If, after setting things up as given in step 3, the desired throughput is not achieved, there are TCP configuration and driver configuration that can be done.  At the TCP level there are the network memory allocations.  These are set to the best values for most the DD systems with the normal use of backup and replication.  There are some things that are important to keep in mind.  The first two are the Round Trip Time (RTT) and the number of dropped packets at the receiver.  On the LAN it is expected that the RTT will be less than 0.3 milliseconds.  This can be tested by doing a ping.  The congestion log will also give you this information.  For dropped packets, the interface statistics for all the active interface can be seen using the command

net show stats interfaces 

For details, look in the ethtool log.  Normally, if there is a slow down because of larger than expected RTT, network captures can show if TCP zero windows are occurring. Changing the tcp_rmem would be recommended for replication, but this has no impact on backup traffic, because the backup program sets the tcp_rmem value internally by using SOCKOPT. The value the backup programs uses can be changed via the DDFS configuration.  On the other hand, if the statistics are showing a large number of dropped packets then consider enabling pause frames and/or increasing the receive ring buffer size.  This is discussed later under driver configuration.

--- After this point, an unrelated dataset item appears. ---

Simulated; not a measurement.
{"material": "amorphous SiO₂/largely crystalline HfO₂ with an oxide layer of 50% Gd and 50% Zr", "family": "dipole layers between amorphous silica and largely crystalline hafnia", "design": {"dopant": "Gd", "codopant": "Zr", "share": 50}, "added_cations_1e14_per_cm2": {"Gd": 3.63, "Zr": 3.63}, "method": "Learned potentials made this structure. NEP89 quenched the two films, and PET-MAD relaxed them, and then, with every mass set to 25 u, melted the middle of the stack at 5000 K, held it at 3200 K for 4.5 ps, cooled it to 1400 K in 9 ps and then to 100 K, and relaxed it. r²SCAN in VASP at 420 eV (PAW, Γ point, dipole correction) then relaxed it for up to 12 steps, towards 0.12 eV/Å. Atoms tagged 0 stayed where the potentials put them, and those tagged 2 moved as one body. A threshold shift is the vacuum step of a blank, which is the same stack with a layer of HfO₂, less this stack's. The learned potential is poor for open 4f shells, so it melted Y in place of Gd, and only the DFT relaxation tells the two apart. There Gd is trivalent, with its 4f electrons held in the core, so their levels are left out of the gap. Our DFT code has no PAW file of Eu, Gd or Yb with 4f in the core, so VASP calculated these cells. The undoped ones are our DFT code's.", "check_against_measurements": "This method missed its check: for six elements, differences between mean shifts were 0.32 V off, where 0.25 was allowed and predicting no change gives 0.44. That supports a large change's direction, and not its size. The other quantities are unchecked. Measured with Gd alone, in other stacks: about −0.35 V from a cap of unknown dose, though +0.11 V without the gate's silicon overlayer (Caraveo-Frescas et al., Applied Physics Letters, 2012). No measured shift was compared for Zr.", "limits": "There is no silicon channel, gate metal or fixed charge, and the layer was put at the interface by hand. The potentials have no explicit long-range electrostatics. PET-MAD's energies favour large dipoles more than r²SCAN's do, so it probably exaggerates differences between layers. The slab's free faces can set its gap. The melt's height is fixed by an assumed volume for each oxide, which the added thickness mostly repeats.", "note": "This is one small glass. Its step scatters from glass to glass by 0.6 to 1.2 V, depending on the layer, so only the mean of many is a prediction. A state's shares are of its weight inside VASP's PAW spheres, and another division would give other shares.", "zero_of_the_shifts": "The blank only adds HfO₂ to HfO₂, which should shift nothing, yet its vacuum step lies 0.26 ± 0.05 V from that of the stack with no layer, for an unknown cause. So the zero of these shifts is unsure by about that much, and those from the blank were mostly more negative than the measured ones. This layer's mean shift is negative from the blank and positive from the stack with no layer, so the calculation doesn't show which way it moves a threshold.", "threshold_shift_of_all_cells_V": {"mean": -0.202, "standard_error": 0.063, "cells": 128, "mean_from_the_stack_with_no_layer": 0.063}, "r2SCAN": {"vacuum_step_hafnia_less_silica_eV": -1.568, "slab_gap_eV": 4.233, "highest_filled_state_shares": {"O": 0.92, "Si": 0.0, "Hf": 0.02, "Zr": 0.01, "Gd": 0.05}, "lowest_empty_state_shares": {"O": 0.16, "Si": 0.0, "Hf": 0.83, "Zr": 0.0, "Gd": 0.01}, "threshold_shift_V": 0.541, "largest_force_left_eV_per_angstrom": 0.183, "dopants": {"Gd": {"effective_coordination_number": 5.05, "oxygen_bond_angstrom": 2.269, "share_of_its_oxygens_on_Si": 0.16, "share_of_its_oxygens_on_Hf": 0.74}, "Zr": {"effective_coordination_number": 5.01, "oxygen_bond_angstrom": 2.06, "share_of_its_oxygens_on_Si": 0.55, "share_of_its_oxygens_on_Hf": 0.45}}, "Si_O_Si_bridges": 42, "oxygens_on_one_Si": 12, "O_O_bonds": 0}, "structure_from_the_learned_potentials": {"cell_angstrom": [10.5, 10.5, 29.0], "elements": "O Si O Si O O O O O O Si O Si O O O O Si O Si O O O Si O O Si O O O O Si Si Si O O Si O Si O O O O O O O Si Si Si O Si O Si Si O Si O O O O Si O Si Si O O O O O O Si O O Hf O O O O O O O Hf O O Hf O O Hf Hf Hf Hf O O O O O Hf O O O O O Hf O Hf Hf Hf O Hf O Hf Hf O O O Hf O Hf Hf O O O O Hf O O O O O O Hf O O Hf O O Hf O O Hf Hf O O O Zr Zr O Zr O O O O O Gd O O O O O Gd O Gd O Gd Zr O", "tags": "1000110001011011010110111001100111110001110011100010011110000100000001001121121222111222111222112121122121211221121121122122122221122211211222111111111111111111111111", "positions_angstrom": [[2.493, 1.225, 11.817], [8.499, 0.38, 6.344], [6.005, 5.307, 7.937], [9.253, 5.872, 6.88], [8.456, 2.284, 11.35], [7.016, 3.654, 9.744], [2.183, 1.842, 8.125], [8.112, 10.235, 7.788], [0.698, 2.908, 6.205], [6.269, 9.178, 9.567], [9.8, 2.844, 7.052], [9.796, 6.247, 10.802], [0.957, 1.721, 9.222], [5.594, 0.103, 7.318], [1.244, 2.926, 10.284], [0.402, 5.937, 13.273], [1.512, 9.627, 7.794], [6.258, 7.891, 10.588], [10.091, 1.973, 8.388], [9.062, 7.276, 9.732], [4.46, 4.123, 9.8], [7.318, 10.379, 5.332], [6.78, 1.098, 9.562], [1.6, 2.543, 11.814], [6.566, 7.781, 12.229], [7.854, 5.862, 6.047], [1.434, 7.113, 6.03], [9.51, 0.131, 12.235], [2.612, 8.377, 9.782], [1.994, 0.681, 5.765], [9.397, 4.352, 7.418], [10.489, 9.816, 11.133], [7.034, 2.276, 10.618], [2.0, 6.527, 13.483], [6.31, 6.582, 14.677], [3.844, 9.151, 12.092], [5.011, 2.874, 6.13], [5.503, 6.865, 5.829], [4.252, 7.87, 5.837], [7.493, 7.026, 10.037], [2.588, 6.822, 11.988], [0.624, 0.392, 10.087], [9.069, 6.907, 8.143], [4.816, 9.271, 5.121], [9.682, 8.742, 10.148], [4.773, 7.246, 10.497], [9.605, 6.489, 12.39], [2.5, 8.381, 8.185], [2.096, 2.129, 6.521], [8.59, 2.023, 6.322], [3.426, 7.945, 11.13], [5.71, 4.23, 5.548], [5.738, 3.947, 8.813], [6.702, 6.413, 13.123], [8.291, 5.775, 13.11], [9.268, 1.72, 12.634], [9.364, 8.024, 12.779], [1.685, 7.072, 7.65], [0.053, 6.23, 5.912], [9.991, 10.393, 6.038], [1.025, 9.971, 6.264], [5.784, 2.382, 11.676], [6.66, 10.376, 8.5], [6.28, 5.552, 6.336], [3.852, 8.416, 7.304], [5.303, 1.534, 5.248], [3.381, 3.003, 6.096], [5.571, 2.79, 7.674], [1.128, 8.597, 5.435], [2.999, 5.514, 14.214], [5.718, 0.02, 5.695], [2.946, 6.941, 5.344], [8.186, 5.016, 20.238], [9.846, 5.958, 19.676], [6.455, 9.244, 22.059], [5.402, 7.321, 19.443], [10.059, 5.268, 17.788], [6.453, 3.997, 22.06], [3.085, 1.276, 18.764], [8.206, 3.671, 23.871], [8.205, 8.922, 23.872], [4.703, 5.111, 22.354], [9.263, 10.239, 15.554], [5.153, 2.429, 19.68], [10.046, 1.112, 19.758], [9.954, 9.245, 22.055], [1.212, 1.229, 23.819], [8.204, 10.36, 22.346], [3.146, 2.947, 19.83], [3.059, 9.816, 19.384], [6.903, 8.398, 19.928], [9.957, 1.27, 21.864], [4.706, 1.229, 23.818], [2.951, 3.998, 22.061], [5.735, 5.243, 12.515], [4.43, 3.691, 15.67], [4.705, 10.359, 22.346], [4.932, 10.122, 20.187], [1.202, 3.669, 23.879], [1.143, 10.4, 20.203], [5.892, 5.003, 18.043], [6.454, 6.521, 21.869], [2.954, 7.775, 23.45], [8.711, 7.647, 19.277], [2.954, 2.522, 23.446], [6.474, 4.01, 19.645], [9.954, 2.524, 23.447], [2.8, 4.252, 18.345], [2.944, 8.402, 16.397], [1.2, 8.922, 23.873], [1.204, 5.109, 22.353], [0.904, 3.713, 17.557], [9.55, 7.546, 15.625], [2.957, 1.275, 21.858], [8.089, 10.41, 20.267], [2.655, 3.542, 14.74], [4.7, 3.669, 23.874], [3.9, 6.23, 18.807], [0.468, 0.699, 16.332], [9.957, 3.994, 22.06], [8.197, 1.232, 23.816], [4.558, 4.784, 20.268], [1.21, 6.481, 23.822], [1.203, 10.361, 22.345], [9.91, 2.478, 16.782], [2.959, 6.525, 21.866], [2.953, 9.249, 22.064], [9.954, 6.521, 21.869], [8.206, 6.481, 23.824], [0.997, 4.441, 15.634], [6.459, 0.874, 19.133], [6.452, 1.271, 21.86], [4.705, 8.918, 23.872], [6.455, 7.773, 23.451], [7.767, 2.424, 19.222], [1.072, 5.263, 20.257], [9.954, 7.777, 23.448], [4.086, 6.624, 16.801], [1.224, 9.362, 16.828], [6.452, 2.524, 23.444], [8.206, 5.111, 22.351], [4.704, 6.478, 23.828], [6.168, 1.332, 17.155], [6.936, 9.43, 18.252], [5.627, 5.228, 16.043], [10.338, 8.978, 14.221], [1.08, 9.275, 12.22], [2.777, 10.394, 13.288], [3.697, 9.708, 15.1], [1.761, 7.831, 14.478], [9.825, 0.179, 18.064], [7.525, 4.349, 15.865], [2.669, 7.824, 18.8], [9.487, 5.415, 15.422], [3.435, 1.697, 14.262], [8.484, 1.974, 13.989], [1.044, 0.176, 14.451], [2.598, 3.665, 12.514], [0.233, 2.498, 12.705], [4.062, 1.091, 16.393], [0.808, 2.602, 19.343], [8.906, 8.862, 17.316], [3.917, 9.702, 17.586], [7.908, 2.193, 16.023], [4.563, 3.908, 11.733], [1.986, 2.173, 16.399]]}, "structure_after_r2SCAN": {"cell_angstrom": [10.5, 10.5, 29.0], "elements": "O Si O Si O O O O O O Si O Si O O O O Si O Si O O O Si O O Si O O O O Si Si Si O O Si O Si O O O O O O O Si Si Si O Si O Si Si O Si O O O O Si O Si Si O O O O O O Si O O Hf O O O O O O O Hf O O Hf O O Hf Hf Hf Hf O O O O O Hf O O O O O Hf O Hf Hf Hf O Hf O Hf Hf O O O Hf O Hf Hf O O O O Hf O O O O O O Hf O O Hf O O Hf O O Hf Hf O O O Zr Zr O Zr O O O O O Gd O O O O O Gd O Gd O Gd Zr O", "tags": "1000110001011011010110111001100111110001110011100010011110000100000001001121121222111222111222112121122121211221121121122122122221122211211222111111111111111111111111", "positions_angstrom": [[2.636, 1.218, 11.623], [8.499, 0.38, 6.344], [6.005, 5.307, 7.937], [9.253, 5.872, 6.88], [8.555, 2.173, 11.266], [7.054, 3.636, 9.705], [2.183, 1.842, 8.125], [8.112, 10.235, 7.788], [0.698, 2.908, 6.205], [6.33, 9.138, 9.533], [9.8, 2.844, 7.052], [9.951, 6.176, 10.672], [0.959, 1.736, 9.207], [5.594, 0.103, 7.318], [1.239, 2.954, 10.25], [0.552, 5.85, 13.148], [1.512, 9.627, 7.794], [6.34, 7.868, 10.558], [10.091, 1.973, 8.388], [9.15, 7.249, 9.708], [4.505, 4.117, 9.857], [7.318, 10.379, 5.332], [6.75, 1.085, 9.57], [1.695, 2.504, 11.731], [6.646, 7.808, 12.197], [7.854, 5.862, 6.047], [1.434, 7.113, 6.03], [9.599, 0.024, 12.23], [2.678, 8.353, 9.759], [1.994, 0.681, 5.765], [9.397, 4.352, 7.418], [10.572, 9.77, 11.062], [7.101, 2.268, 10.594], [2.134, 6.454, 13.389], [6.62, 6.688, 14.65], [4.01, 9.117, 11.949], [5.011, 2.874, 6.13], [5.503, 6.865, 5.829], [4.252, 7.87, 5.837], [7.601, 6.996, 10.086], [2.698, 6.782, 11.899], [0.642, 0.405, 10.064], [9.069, 6.907, 8.143], [4.816, 9.271, 5.121], [9.78, 8.717, 10.072], [4.882, 7.16, 10.43], [9.762, 6.401, 12.258], [2.5, 8.381, 8.185], [2.096, 2.129, 6.521], [8.59, 2.023, 6.322], [3.546, 7.886, 11.047], [5.71, 4.23, 5.548], [5.738, 3.947, 8.813], [6.871, 6.445, 13.072], [8.423, 5.732, 12.961], [9.362, 1.639, 12.57], [9.52, 7.943, 12.602], [1.685, 7.072, 7.65], [0.053, 6.23, 5.912], [9.991, 10.393, 6.038], [1.025, 9.971, 6.264], [5.903, 2.424, 11.709], [6.66, 10.376, 8.5], [6.28, 5.552, 6.336], [3.852, 8.416, 7.304], [5.303, 1.534, 5.248], [3.381, 3.003, 6.096], [5.571, 2.79, 7.674], [1.128, 8.597, 5.435], [3.178, 5.452, 14.079], [5.718, 0.02, 5.695], [2.946, 6.941, 5.344], [8.341, 4.925, 19.939], [9.942, 5.966, 19.414], [6.612, 9.156, 21.738], [5.464, 7.176, 19.167], [10.152, 5.227, 17.563], [6.61, 3.909, 21.74], [3.306, 1.13, 18.461], [8.363, 3.583, 23.551], [8.362, 8.834, 23.551], [4.86, 5.023, 22.033], [9.504, 10.198, 15.364], [5.301, 2.337, 19.47], [10.253, 0.976, 19.475], [10.111, 9.157, 21.735], [1.369, 1.141, 23.498], [8.361, 10.272, 22.025], [3.308, 2.782, 19.572], [3.191, 9.66, 18.974], [6.876, 8.29, 19.687], [10.114, 1.182, 21.544], [4.863, 1.141, 23.498], [3.109, 3.91, 21.74], [5.846, 5.264, 12.592], [4.62, 3.618, 15.436], [4.863, 10.271, 22.026], [5.066, 9.972, 19.916], [1.36, 3.581, 23.558], [1.304, 10.283, 19.913], [5.978, 4.898, 17.782], [6.612, 6.433, 21.548], [3.111, 7.687, 23.13], [8.716, 7.579, 19.036], [3.111, 2.434, 23.125], [6.608, 3.931, 19.365], [10.112, 2.436, 23.126], [2.986, 4.124, 18.106], [3.229, 8.334, 16.15], [1.357, 8.834, 23.552], [1.361, 5.022, 22.033], [1.038, 3.702, 17.435], [9.76, 7.54, 15.443], [3.114, 1.187, 21.538], [8.289, 10.439, 19.972], [2.8, 3.477, 14.642], [4.857, 3.581, 23.554], [3.976, 6.063, 18.531], [0.681, 0.657, 16.195], [10.115, 3.906, 21.739], [8.354, 1.144, 23.495], [4.706, 4.691, 19.995], [1.368, 6.394, 23.502], [1.36, 10.273, 22.025], [10.107, 2.408, 16.743], [3.116, 6.437, 21.546], [3.11, 9.161, 21.743], [10.111, 6.433, 21.548], [8.363, 6.393, 23.504], [1.168, 4.426, 15.527], [6.586, 0.798, 18.919], [6.61, 1.184, 21.539], [4.863, 8.831, 23.551], [6.612, 7.685, 23.13], [7.838, 2.404, 18.798], [1.18, 5.175, 19.904], [10.112, 7.689, 23.127], [4.24, 6.528, 16.552], [1.83, 9.656, 16.899], [6.61, 2.436, 23.123], [8.363, 5.023, 22.031], [4.862, 6.39, 23.508], [6.288, 1.216, 16.96], [6.97, 9.371, 18.06], [5.781, 5.184, 15.802], [10.473, 8.959, 14.022], [1.222, 9.252, 12.099], [2.956, 10.388, 13.111], [3.94, 9.602, 14.833], [1.888, 7.752, 14.388], [9.986, 0.01, 17.819], [7.672, 4.326, 15.685], [2.779, 7.668, 18.486], [9.643, 5.381, 15.264], [3.563, 1.655, 14.073], [8.599, 1.938, 13.923], [1.281, 0.053, 14.354], [2.646, 3.632, 12.458], [0.351, 2.353, 12.647], [4.207, 0.966, 16.211], [1.078, 2.453, 19.141], [8.842, 8.823, 17.045], [4.33, 9.477, 17.347], [8.041, 2.193, 15.993], [4.652, 3.924, 11.792], [2.13, 2.174, 16.209]]}, "run_times": ["melt and quench of 2 cells with the learned potential PET-MAD, 64 runs (166 atoms): 2,068 to 4,930 s each on 4 vCPUs (AMD EPYC, Intel Xeon).", "r²SCAN relaxation in VASP, 128 runs (166 atoms): 1,004 to 11,550 s each on 16 vCPUs (AMD EPYC, Intel Xeon).", "HSE06 single point in VASP, 4 runs (166 atoms): 1,607 to 2,056 s each on 16 vCPUs (AMD EPYC, Intel Xeon)."]}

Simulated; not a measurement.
{"material": "amorphous Si₇₇K₂₃ oxide", "nominal_atomic_percent": {"K": 8.66, "O": 62.34, "Si": 29.0}, "how_its_cells_were_made": "The learned potential PET-MAD-S 1.6 cooled 6 melts of about 100 atoms (starting temperature 4000 to 4400 K) at 89 to 98 K/ps, with its pressure corrected to DFT's, to 45% of their starting temperature, and then to 300 K in a few ps. VASP, in r²SCAN+rVV10 without spin, then relaxed each glass's atoms and volume at 0 K. Springs kept the hot anions from pairing. So fast a quench leaves more disorder than a real glass has, and the composition may really crystallise or unmix.", "cell": "Number 2 of 6. One cell's values scatter about the glass's.", "atoms_in_the_cell": {"K": 10, "O": 63, "Si": 29}, "structure": {"method": "A learned potential's quench, last relaxed in r²SCAN+rVV10 by our DFT code.", "cubic_cell_side_angstrom": 11.486, "positions_angstrom": {"K": [[0.47, 4.16, 5.46], [9.87, 6.39, 2.53], [1.6, 7.56, 0.5], [1.85, 10.33, 8.96], [11.24, 10.72, 0.84], [3.44, 5.64, 7.04], [6.15, 2.94, 6.82], [7.94, 5.6, 9.96], [7.09, 4.23, 3.43], [0.85, 3.99, 9.64]], "O": [[7.48, 1.31, 5.04], [11.31, 8.45, 2.33], [9.69, 9.3, 6.54], [4.68, 9.58, 7.46], [3.43, 6.55, 4.28], [6.62, 4.99, 0.56], [4.84, 8.31, 2.75], [9.48, 4.99, 4.87], [2.27, 8.55, 3.1], [0.23, 10.81, 6.88], [3.89, 8.98, 5.12], [7.99, 1.6, 8.89], [7.72, 9.86, 11.25], [1.65, 3.3, 0.78], [0.46, 8.29, 7.55], [5.93, 8.85, 9.58], [5.27, 1.75, 3.83], [2.49, 1.19, 3.66], [9.74, 1.19, 6.27], [10.89, 6.72, 9.45], [0.23, 1.16, 5.02], [0.35, 8.82, 5.0], [5.46, 11.09, 5.4], [9.05, 8.37, 9.02], [9.3, 11.23, 4.01], [5.18, 9.56, 0.42], [0.98, 5.61, 7.6], [7.85, 5.26, 7.17], [8.8, 0.39, 1.53], [8.72, 9.4, 2.14], [5.63, 5.23, 5.69], [3.97, 4.39, 0.19], [3.44, 1.98, 10.86], [9.34, 7.77, 0.01], [0.14, 5.49, 0.55], [10.11, 6.6, 6.91], [4.82, 5.26, 2.49], [5.62, 2.49, 9.46], [9.77, 1.04, 10.68], [3.66, 1.22, 8.28], [9.22, 10.86, 8.65], [0.9, 10.68, 3.29], [3.37, 3.79, 8.78], [2.96, 11.16, 6.35], [7.28, 9.52, 7.42], [6.82, 11.11, 3.13], [2.12, 5.4, 2.35], [9.63, 2.78, 1.2], [4.63, 6.9, 0.5], [3.81, 2.55, 2.09], [10.82, 1.41, 8.34], [11.37, 9.17, 10.39], [6.97, 7.8, 1.23], [7.39, 1.93, 11.4], [7.78, 6.98, 5.53], [3.26, 3.89, 4.16], [9.49, 2.38, 3.79], [6.08, 11.48, 10.11], [3.69, 2.1, 5.69], [11.42, 3.97, 2.73], [0.08, 1.4, 2.45], [5.93, 7.2, 7.52], [1.37, 1.69, 7.09]], "Si": [[6.2, 0.55, 4.33], [5.98, 8.76, 7.96], [8.24, 8.69, 0.77], [10.26, 8.09, 10.11], [5.37, 8.14, 1.24], [0.94, 4.58, 1.53], [9.1, 1.16, 4.81], [3.95, 2.47, 9.35], [3.69, 2.3, 3.85], [0.97, 0.73, 3.67], [0.74, 9.07, 3.43], [6.2, 9.99, 10.7], [3.43, 5.24, 3.31], [10.53, 2.64, 2.56], [11.31, 9.31, 6.44], [11.38, 0.94, 6.72], [8.87, 1.56, 0.44], [11.42, 6.73, 7.87], [8.83, 9.51, 7.89], [2.92, 1.27, 6.81], [4.25, 10.23, 6.04], [6.64, 6.17, 6.41], [8.38, 10.87, 2.73], [9.48, 0.89, 9.05], [8.96, 5.9, 6.04], [6.75, 1.49, 9.97], [3.26, 3.0, 0.67], [3.63, 8.1, 3.81], [5.12, 5.32, 0.86]]}}, "density": {"method": "The volume that VASP's r²SCAN+rVV10 gave after the learned potential's quench.", "known_error": "It was 4% from the measured density (root mean square) in 45 oxide glasses and dense films.", "g_per_cm3": 2.43}, "thermal_conductivity": {"method": "Calculated by the harmonic theory of Allen and Feldman, in r²SCAN+rVV10 without spin, by our plane-wave PAW DFT code. That relaxed the cell's atoms again at its volume, to 0.003 eV/Å, and found its force constants by perturbation theory, at 500 eV and Γ. They were interpolated to 4×4×4 wavevectors, with the long-ranged forces of the Born charges. A mode's diffusivity sums its couplings to the others by the heat flux, and we gave that sum's delta function a Gaussian's standard deviation of 1.3 meV, which is four spacings of the lower half of the modes. The modes have Bose–Einstein statistics, and the structure is frozen at every temperature. Anharmonicity, the long free paths of sound waves, any electrons' heat and a film's interfaces are left out.", "known_error": "It usually reads low, and it failed its check on films. For about 55 bulk oxide glasses at room temperature, it gave a median 0.8 of the measured value, and 0.65 to 1.1 for eight in ten. About a quarter of those were measured as diffusivities, which we multiplied by our own heat capacities. For 19 oxide and nitride films the median was 0.8 too, but that range was 0.5 to 1.6, and it predicted the changes between one laboratory's films no better than assuming none. In–Zn and In–Ga–Zn oxides read 0.45 to 0.75, and no oxide of Hf or Zr could be checked. Other temperatures are nearly unchecked, and the cold values can be much lower still, as Si₃N₄'s was at 100 K.", "cautions": ["Some of these results are doubtful; see the notes after them."], "at_300_k_w_per_m_k": 0.735, "along_x_y_and_z_at_300_k_w_per_m_k": [0.783, 0.602, 0.821], "by_temperature_w_per_m_k": {"100 K": 0.392, "150 K": 0.524, "200 K": 0.616, "250 K": 0.684, "300 K": 0.735, "400 K": 0.808, "500 K": 0.853, "600 K": 0.884}, "notes_on_the_results": {"cautions": ["In this cell, some interpolated modes away from Γ are imaginary, and are left out."]}}, "dielectric_response": {"method": "Perturbation theory in r²SCAN+rVV10 by our DFT code, on a shifted 2×2×2 mesh, with the ions' part from the harmonic modes at Γ. One soft mode can dominate that part in a cell.", "known_error": "These weren't themselves checked against measurements. In 356 oxide cells both constants were a median 2% above those of a method in VASP, whose static constant erred by about 25% against measured oxides. That one was 1.6 to 1.8 times too high for five of nine films with much La or Zr, and only 0.4 to 0.6 of the four highest measured constants, those of Nb₂O₅, SrTa₂O₆, LaLuO₃ and a bismuth borate.", "electronic_dielectric_constant": 2.26, "static_dielectric_constant": 5.95, "mean_born_charges_e": {"K": 1.18, "O": -1.62, "Si": 3.12}}, "run_times": ["r²SCAN+rVV10 relaxation, perturbation theory with a field and Allen–Feldman sums in our DFT code (102 atoms): 480 s on 16 vCPUs (AMD EPYC)."]}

Most of the network performance issues come from replication, because traffic over a WAN network is where the RTT is higher than 10 milliseconds and there is a greater possibility of dropped packets either at the driver or on the network.  If there is none or a limited number of dropped packets, then the RTT can be used to guide on how big tcp_rmem should be.  There are three numbers.  The first one should never need to be changed.  It is the default and keeps the internal connections use of memory small.  Use the following formula to determine what size the middle number should be:

(Throughput in Bytes/sec) * (RTT in seconds) <= (tcp_rmem middle number)

For example,
        Throughput  = 100 Mb/s = 12.5 MB/s,
        RTT = 20 milliseconds = 0.02 sec
        The default for tcp_rmem is 4096  262144  6190560

12,500,000 * 0.02 = 250,000 which is < 262,144
No change is needed.

Another example,
        Throughput  = 50 Mb/s = 6.25 MB/s,
        RTT = 150 milliseconds = 0.15 sec
        The default for tcp_rmem is 4096  262144 6190560

6,250,000 * 0.15 = 937,500 which is > 262,144
In this case it should be increased.  The value should be a power of two.
The recommendation here would be to set it to 4 * 262144 = 1,048,576
The command to do this is:

net option set net.ipv4.tcp_rmem "4096 1048576 6190560 

The third value should be at least two times the middle figure.  In the second example, there is no reason to change it.
There may be a case where the settings get too large for the kernel memory.  In that case net.core.rmem_max may need to be changed.  The default value is 8,388,608. Also net.ipv4.tcp.mem may need to be changed.  The default value is  6187557  8250076  12375114 , but where the other values are in bytes, this value is in memory pages.  Note though, this is across all tcp connections.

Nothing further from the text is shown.